The refinery, located in Cienfuegos province, is jointly owned by Cuba and Venezuela.

Caribbean analysts see the latest Chinese investment in Cuba as another example of the increasing role China has been playing of late in the search for oil in Latin America and the Caribbean.

In the past two years, Chinese investments have also financed energy projects and formed joint ventures in Venezuela, Brazil and Ecuador.

In addition, China has leased a petroleum storage facility on St Eustatius in the Netherland Antilles, the Dutch-speaking Caribbean islands.

There have also been reports in the Caribbean and US press that China's national oil corporation has been having talks with the Texas-based refining giant, Valero, about purchasing its refinery on Aruba, another Dutch island.

But these China initiatives are only a few of the many being undertaken in the Caribbean and Latin America by international oil giants and rising oil companies.

In the Dutch Antilles, the US-based Hess Oil Corporation and Venezuela's national oil company Petroven jointly run a major oil facility in Curacao, the main island in the Dutch chain.

In the English-speaking Caribbean, oil-rich Trinidad & Tobago continues to extend and expand its exploration and extraction activities as researchers start to warn that reserves could start dwindling.

Guyana, in South America, has had many exploratory initiatives over the past two decades, including one by Chevron-Texaco, none yielding positive results.

But earlier this month English-speaking Guyana and neighboring Dutch-speaking Suriname – South American mainland-based Caribbean Community (Caricom) member-states that have had battles over rights to oil in waters shared by them – both announced new developments in their respective petroleum sectors.

Guyana announced that a Canadian company, CGX, had teamed up with Spanish oil giant Repsol, to form a consortium to begin exploring for oil this month in the Guyana-Surinam basin.

CGX had launched a similar exploration exercise back in 2000, but was chased by sea pirates and bandits.
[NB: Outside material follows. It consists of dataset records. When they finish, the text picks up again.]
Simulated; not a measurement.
{"formula": "BaSF6", "space_group": "C2", "property": "piezoelectric response", "method": {"name": "r²SCAN, from the Berry phases and stresses of strained cells, the Born charges and the vibrations at Γ, at 0 K", "program": "dft", "known_error": "In our tests of r²SCAN on three crystals like wurtzite, d₃₃ was 2 to 20% from the measured one, and a soft crystal's coefficients, or those whose electrons' and atoms' parts largely cancel, can be much further off."}, "notes": ["The coefficients are the independent ones of one domain, in Voigt's notation, with x along a and y in the plane of a and b. e is for a held strain, and d for a free crystal. Both change sign in the inverted crystal.", "The remaining notes are on the crystal's structure and ground state.", "The gap of a halide in r²SCAN is typically 25 to 35% too narrow, by our tests."], "caution": "Some of these results are doubtful; see the notes after them.", "structure": {"cell": {"a": 6.283, "b": 7.353, "c": 5.308, "beta": 100.02}, "sites": [["Ba", "2a", 0, 0, 0], ["S", "2b", 0, 0.5464, 0.5], ["F", "4c", 0.0593, 0.395, 0.7152], ["F", "4c", 0.1763, 0.7127, 0.8575], ["F", "4c", 0.2327, 0.0294, 0.5523]], "relaxed_in": "r²SCAN", "starting_structure": "a calculated one from the Alexandria database"}, "values": {"largest_longitudinal_e_C_per_m2": null, "largest_longitudinal_d_pC_per_N": null, "largest_shear_d_pC_per_N": null, "size_of_hydrostatic_d_pC_per_N": null, "largest_longitudinal_g_mV_m_per_N": null, "largest_thickness_coupling_k2_percent": null, "largest_shear_thickness_coupling_k2_percent": null, "largest_clamped_film_e31f_C_per_m2": null, "largest_harvesting_figure_GPa": null, "e_C_per_m2": null, "d_pC_per_N": null}, "ground_state": {"method": "r²SCAN", "program": "dft", "energy_above_hull_meV_per_atom": 119, "magnetic_order": "none"}, "notes_on_the_results": {"notes": ["No reliable coefficients were found. With the atoms free, the lowest eigenvalue of the elastic constants, which counts a shear's constant twice, is −12.0 GPa, and still −5.0 GPa with the vibrations and strains stiffened by their likely error, so in this method the structure is mechanically unstable. The lowest eigenvalue belongs to a strain in the proportions ε₄ = 0.6, ε₆ = 1, with x along a and y in the plane of a and b. What the strained cells gave in r²SCAN follows. Those numbers are for a cell that is held in this shape, and don't count as results. Elastic constants, with the atoms free and no field: C₁₁ = 65.4, C₁₂ = 29.9, C₁₃ = 26.9, C₂₂ = 47.4, C₂₃ = 20.1, C₃₃ = 34.7, C₄₄ = 10.4, C₅₅ = 18.5, C₆₆ = −0.4, C₁₅ = 9.3, C₂₅ = −1.8, C₃₅ = 6.9 and C₄₆ = −9.6 GPa. Piezoelectric stress coefficients, with x along a and y in the plane of a and b: e₁₄ = −0.30, e₁₆ = −0.38, e₂₁ = −0.38, e₂₂ = −0.65, e₂₃ = −0.49, e₂₅ = −0.13, e₃₄ = −0.90 and e₃₆ = −1.08 C/m².", "The lowest vibration at Γ, at 26 cm⁻¹, is too near zero to tell whether the crystal would distort.", "The remaining notes are on the crystal's structure and ground state.", "The crystal's relaxation moved far from the starting structure."]}, "run_times": {"this_property": ["r²SCAN DFPT Γ-point phonons, permittivity and Born charges with their ground state (8 atoms, 81 k-points, further k-points of its own for the field's response): 27 s on 16 vCPUs (Intel Xeon).", "r²SCAN single point with Berry-phase polarisation, 9 runs (8 atoms, 5×5×5 k-mesh): 11 to 22 s each on 4 vCPUs (Intel Xeon), summing to 2.2 min.", "Together these used 16 vCPU-minutes."]}}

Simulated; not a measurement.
{"formula": "Ca4SnTe5", "space_group": "I4/mmm", "property": "electronic permittivity and Born charges", "method": {"name": "HSE06 perturbation theory, with the ions held, on the structure from r²SCAN+rVV10", "program": "dft", "known_error": "In our tests of HSE06 on 19 crystals without moments, the electronic permittivity was typically 2% from the measured one, and at worst 35% too low."}, "notes": ["The structure's stability wasn't tested in HSE06.", "The values leave out spin–orbit coupling.", "The remaining notes are on the crystal's structure and ground state.", "Without spin–orbit coupling, a narrow gap in r²SCAN+rVV10 of a compound of Sb, Te, Hg or Tl can be too wide as well as too narrow.", "With spin–orbit coupling a gap in r²SCAN+rVV10 is usually too narrow, so it needn't be nearer the real one than the gap without."], "caution": "Some of these results are doubtful; see the notes after them.", "values": {"electronic_permittivity": null, "refractive_index": null, "principal_refractive_indices": null, "birefringence": null, "reflectance_below_the_gap": null, "electronic_polarisability_Å3_per_formula_unit": null, "electronic_permittivity_tensor": null, "born_charges_e": null}, "structure": {"cell": {"a": 4.487, "c": 31.831}, "sites": [["Ca", "4e", 0, 0, 0.2003], ["Ca", "4e", 0, 0, 0.3999], ["Sn", "2a", 0, 0, 0], ["Te", "2b", 0, 0, 0.5], ["Te", "4e", 0, 0, 0.1001], ["Te", "4e", 0, 0, 0.3]], "relaxed_in": "r²SCAN+rVV10", "starting_structure": "a calculated one from the Alexandria database"}, "ground_state": {"method": "r²SCAN+rVV10", "program": "dft", "energy_above_hull_meV_per_atom": 9, "magnetic_order": "none"}, "notes_on_the_results": {"notes": ["Those differ slightly, which adds to the error of any difference between the runs, and can by itself fail a check.", "The numbers that follow are only as calculated, and are too unsure to count as results. The response to a field didn't converge with the k-points of our usual mesh, and no finer one was run.", "Electronic permittivity ε∞, with the ions held: 10.82 in the plane of a and b and 7.09 along c, with a mean of 9.57. Well below the gap and above the vibrations, the mean gives a refractive index of 3.094, and the birefringence is 0.627, with the lower index for a field along c.", "Born charges in e, as means over directions: Ca1 +2.53 (principal values +2.37, +2.37 and +2.84), Ca2 +2.15, Sn +5.77 (principal values +3.61, +6.86 and +6.86), Te1 −5.05 (principal values −6.73, −6.73 and −1.70), Te2 −2.55 (principal values −3.08, −2.29 and −2.29), Te3 −2.48 (principal values −2.79, −2.33 and −2.33).", "Where the gap without exact exchange is narrow or closed, as it is here, HSE06's electronic permittivity can be far off."]}, "run_times": {"this_property": ["HSE06 single point (10 atoms, 25 k-points): 12 s on 16 vCPUs (Intel Xeon).", "HSE06 DFPT permittivity and Born charges with their ground state (10 atoms, 25 k-points): 6.3 min on 32 vCPUs (Intel Xeon).", "r²SCAN DFPT permittivity and Born charges with their ground state (10 atoms, 25 k-points): 3.9 min on 4 vCPUs (Intel Xeon).", "r²SCAN DFPT permittivity and Born charges with their ground state (10 atoms, 81 k-points, 392-point k-mesh for the density and further k-points of its own for the field's response): 56 s on 16 vCPUs (AMD EPYC).", "Together these used 3.9 vCPU-hours."]}}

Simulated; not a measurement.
{"formula": "Dy6FeSb2", "space_group": "P-62m", "property": "plasma frequency and Fermi velocity", "method": {"name": "r²SCAN+rVV10", "program": "Our DFT code and BoltzTraP2 26.3.1", "known_error": "In our tests on 28 metals, its plasma frequencies missed the measured ones by 13% in the median and were mostly too high, most of all in the magnets Fe and FeSn, at 1.7 and 2.6 times the measured."}, "notes": ["BoltzTraP2 interpolated the bands from 90 irreducible k-points. The sums over the Fermi surface are at 300 K, without spin–orbit coupling. The plasma frequency is Drude's, unscreened. All electrons are taken to have one mean free path λ, which isn't calculated. Correlations that make electrons heavier are left out.", "These are the figures of the magnetic order that is given, and can change much with that order.", "The remaining notes are on the crystal's structure and ground state.", "Dy is calculated as trivalent, with its 4f electrons held in the core, so their moment and levels are left out. Its PAW file is pslibrary's, regenerated with an added f projector that was set by agreement with VASP.", "r²SCAN puts the magnetic metals Cr, Fe and Co too low in energy beside many of their compounds, so one that has been made can seem unstable, most of all where that element is among its competing phases.", "The ground state's values with spin–orbit coupling are our DFT code's without it, plus the changes that VASP finds in r²SCAN, since our DFT code can't add it with our PAW files that hold 4f electrons in the core.", "r²SCAN+rVV10 can give a metal moments that are too large, or that the real one lacks, and can choose the wrong order."], "caution": "The crystal's structure or ground state is in some doubt; see the notes after the results.", "structure": {"cell": {"a": 8.176, "c": 4.123}, "sites": [["Dy", "3f", 0.4035, 0, 0], ["Dy", "3g", 0.7623, 0, 0.5], ["Fe", "1a", 0, 0, 0], ["Sb", "2d", "1/3", "2/3", 0.5]], "relaxed_in": "r²SCAN+rVV10", "starting_structure": "a measured one from the Crystallography Open Database"}, "values": {"plasma_frequency_eV": 2.04, "rms_fermi_velocity_1e5_m_per_s": 2.38, "resistivity_times_mean_free_path_1e-16_ohm_m2": 30.6, "lowest_plasma_frequency_eV": 1.89, "highest_plasma_frequency_eV": 2.31, "resistivity_times_mean_free_path_along_best_axis_1e-16_ohm_m2": 23.7, "resistivity_times_mean_free_path_along_worst_axis_1e-16_ohm_m2": 35.7, "spin_polarisation_of_current_percent": -9}, "ground_state": {"method": "r²SCAN+rVV10", "program": "our DFT code", "energy_above_hull_meV_per_atom": 15, "magnetic_order_without_4f_moments": "ferrimagnetic", "kind_of_order_is_decided_in_this_method": false}, "notes_on_the_results": {"notes": ["The plasma frequency is 1.89 eV in the ab plane and 2.31 along c, with a root mean square of 2.04.", "The resistivity times λ is 35.7 × 10⁻¹⁶ Ω m² in the ab plane and 23.7 along c, with a harmonic mean of 30.6.", "The mean plasma frequency is 1.37 eV for the majority spin and 1.51 eV for the minority spin, which add in squares. In these sums the two spins have 0.25 and 0.49 states per eV and atom, with root-mean-square velocities of 2.75 and 2.17 × 10⁵ m/s. With one relaxation time, the current's spin polarisation is 9%, in favour of the minority spin.", "The remaining notes are on the crystal's structure and ground state.", "The magnetic order is undecided, since the lowest states are too close to rank with confidence."]}, "run_times": {"this_property": ["Our DFT code, r²SCAN+rVV10 single point with band energies, 3 runs (9 atoms, 576 k-points, spin-polarised): from 41 s (bands at 42 k-points) to 65 s (bands at 320 k-points) on 16 vCPUs (AMD EPYC), summing to 2.6 min.", "BoltzTraP2, band interpolation and Boltzmann transport, 2 runs (9 atoms, 14 bands): 4 s (42 irreducible k-points) and 4 s (90 irreducible k-points) on 4 vCPUs (AMD EPYC).", "Together these used 43 vCPU-minutes."]}}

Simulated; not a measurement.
{"formula": "Ca8In2SiN4", "space_group": "Ibam", "property": "band gap", "method": {"name": "HSE06, without phonons or spin–orbit coupling, but for the values that name the coupling", "program": "dft", "known_error": "In our tests on 27 semiconductors to which it gave under 1 eV, HSE06 missed the measured gap by 0.2 eV on average."}, "notes": ["HSE06's band edges were sought on its k-mesh, at points where the ground state's bands lie at or near their edges, and where its own levels pointed to a narrower gap. So a place that symmetry doesn't fix is usually taken from those bands, and is only rough.", "Coordinates of k are in the reciprocal axes of the conventional cell."], "values": {"band_gap_eV": 0.44, "gap_type": "indirect", "valence_top_at": "zone-boundary point k = (0, 1, 0)", "conduction_bottom_at": "near k = (0, 0.58, 0)", "least_direct_gap_eV": 0.48, "least_direct_gap_at": "zone-boundary point k = (0, 1, 0)", "band_gap_with_spin_orbit_eV": 0.42}, "structure": {"cell": {"a": 9.662, "b": 12.889, "c": 10.876}, "sites": [["Ca", "8f", 0.3051, 0, 0.25], ["Ca", "8g", 0, 0.2275, 0.25], ["Ca", "8j", 0.1073, 0.0759, 0], ["Ca", "8j", 0.2167, 0.8316, 0], ["In", "8j", 0.0493, 0.6143, 0], ["Si", "4a", 0, 0, 0.25], ["N", "16k", 0.1017, 0.0765, 0.3482]], "relaxed_in": "r²SCAN", "starting_structure": "a calculated one from the Open Quantum Materials Database"}, "ground_state": {"method": "r²SCAN", "program": "dft", "energy_above_hull_meV_per_atom": 0, "band_gap_eV": 0.28, "magnetic_order": "none"}, "notes_on_the_results": {"notes": ["At their nearest, the two edges' k-points lie 0.20 Å⁻¹ apart.", "The gap with spin–orbit coupling is HSE06's, less the 0.02 eV that the coupling takes from the gap in r²SCAN on this structure."]}, "run_times": {"this_property": ["HSE06 single point with band energies, 2 runs (30 atoms, 3×3×3 k-mesh): 50 s (bands at 4 k-points) and 76 s (bands at 9 k-points) on 32 vCPUs (Intel Xeon).", "r²SCAN+SOC single point with band energies (30 atoms, 3×3×3 k-mesh, with a search for the band edges over many further k-points): 61 s on 16 vCPUs (Intel Xeon).", "Together these used 83 vCPU-minutes.", "Of these, the runs added for a study of the band edges with spin–orbit coupling (methods run: r²SCAN+SOC) used 16 vCPU-minutes.", "A calculation may also rest on runs that weren't added for it."]}}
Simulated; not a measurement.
{"formula": "Cs4BaP6O18", "space_group": "P31c", "property": "Bader charges", "method": {"name": "r²SCAN, with Bader's analysis of the density", "program": "our DFT code", "known_error": "In our tests on over 100 crystals, our DFT code's and VASP's mean charges of an element differed by 0.01 e in the median, and by about 0.3 e at most, in perchlorates, where our DFT code's match a calculation with all the electrons."}, "notes": ["Sites are numbered by element in the order of the structure's list, and are given only where an element's atoms differ by 0.05 e or more.", "A Bader charge is not an oxidation state: in a salt it's usually smaller, and in an alloy it also counts how the atoms share the space.", "Our own script averages the atoms' charges, and gives any maximum of the density on a bond between two like atoms of a non-metal or metalloid to those atoms.", "The remaining notes are on the crystal's structure and ground state.", "The gap in r²SCAN is typically 20 to 30% too narrow, by our tests."], "structure": {"cell": {"a": 11.588, "c": 9.12}, "sites": [["Cs", "2b", "1/3", "2/3", 0], ["Cs", "6c", 0.0075, 0.2368, 0.2396], ["Ba", "2b", "1/3", "2/3", 0.491], ["P", "6c", 0.0049, 0.5501, 0.7591], ["P", "6c", 0.0249, 0.7161, 0.5067], ["O", "6c", 0.0191, 0.6769, 0.1707], ["O", "6c", 0.0438, 0.8363, 0.9762], ["O", "6c", 0.0469, 0.6233, 0.9169], ["O", "6c", 0.1242, 0.5474, 0.7038], ["O", "6c", 0.1253, 0.5494, 0.2696], ["O", "6c", 0.1718, 0.7815, 0.4889]], "relaxed_in": "r²SCAN", "starting_structure": "a calculated one from the Materials Project"}, "values": {"mean_charges_e": {"Cs": 0.91, "Ba": 1.75, "P": 3.84, "O": -1.58}, "charges_of_unlike_sites_e": {"O1": -1.62, "O2": -1.56, "O3": -1.62, "O4": -1.56, "O5": -1.56, "O6": -1.56}, "mean_basin_volumes_Å3": {"Cs": 37.1, "Ba": 24.6, "P": 3.0, "O": 17.7}}, "ground_state": {"method": "r²SCAN", "program": "our DFT code", "energy_above_hull_meV_per_atom": 0, "magnetic_order": "none"}, "notes_on_the_results": {"notes": ["The basins leave out 4% of the cell, where the density is under 0.001 electrons per bohr³."]}, "run_times": {"this_property": ["Our DFT code, r²SCAN single point with Bader charges (58 atoms, 4×4×4 k-mesh): 65 s on 16 vCPUs (AMD EPYC)."]}}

Surinam announced last week that it will soon start receiving oil from Venezuela as part of its PetroCaribe initiative, through which the oil-rich, Spanish-speaking South American and Caribbean state already delivers petroleum to most Caricom states with preferential prices and treatment.

Meanwhile, with world petroleum prices rising constantly and reserves dwindling in traditional source countries, Latin American and Caribbean nations have been increasing their searches for new sources of oil.

But they are also investing more time, energy and resources in similar searches for alternative sources of energy.

In many cases, investment have been made in Caribbean territories in harnessing solar and wind energy, as well as hydroelectricity.

China recently signed a multi-billion-dollar deal to finance a major hydroelectricity project in Guyana.

In St. Lucia, a small US-based company, Qualibou, says it has found more potential power than it earlier thought at the island's active volcanic west coast Sulphur Springs and is now seeking capital to fund exploration.

St. Lucia also earlier this year signed an agreement with a small Canada-based entity, Elementa Group and Island Green Energy of Sault Ste. Marie, to generate power from municipal waste.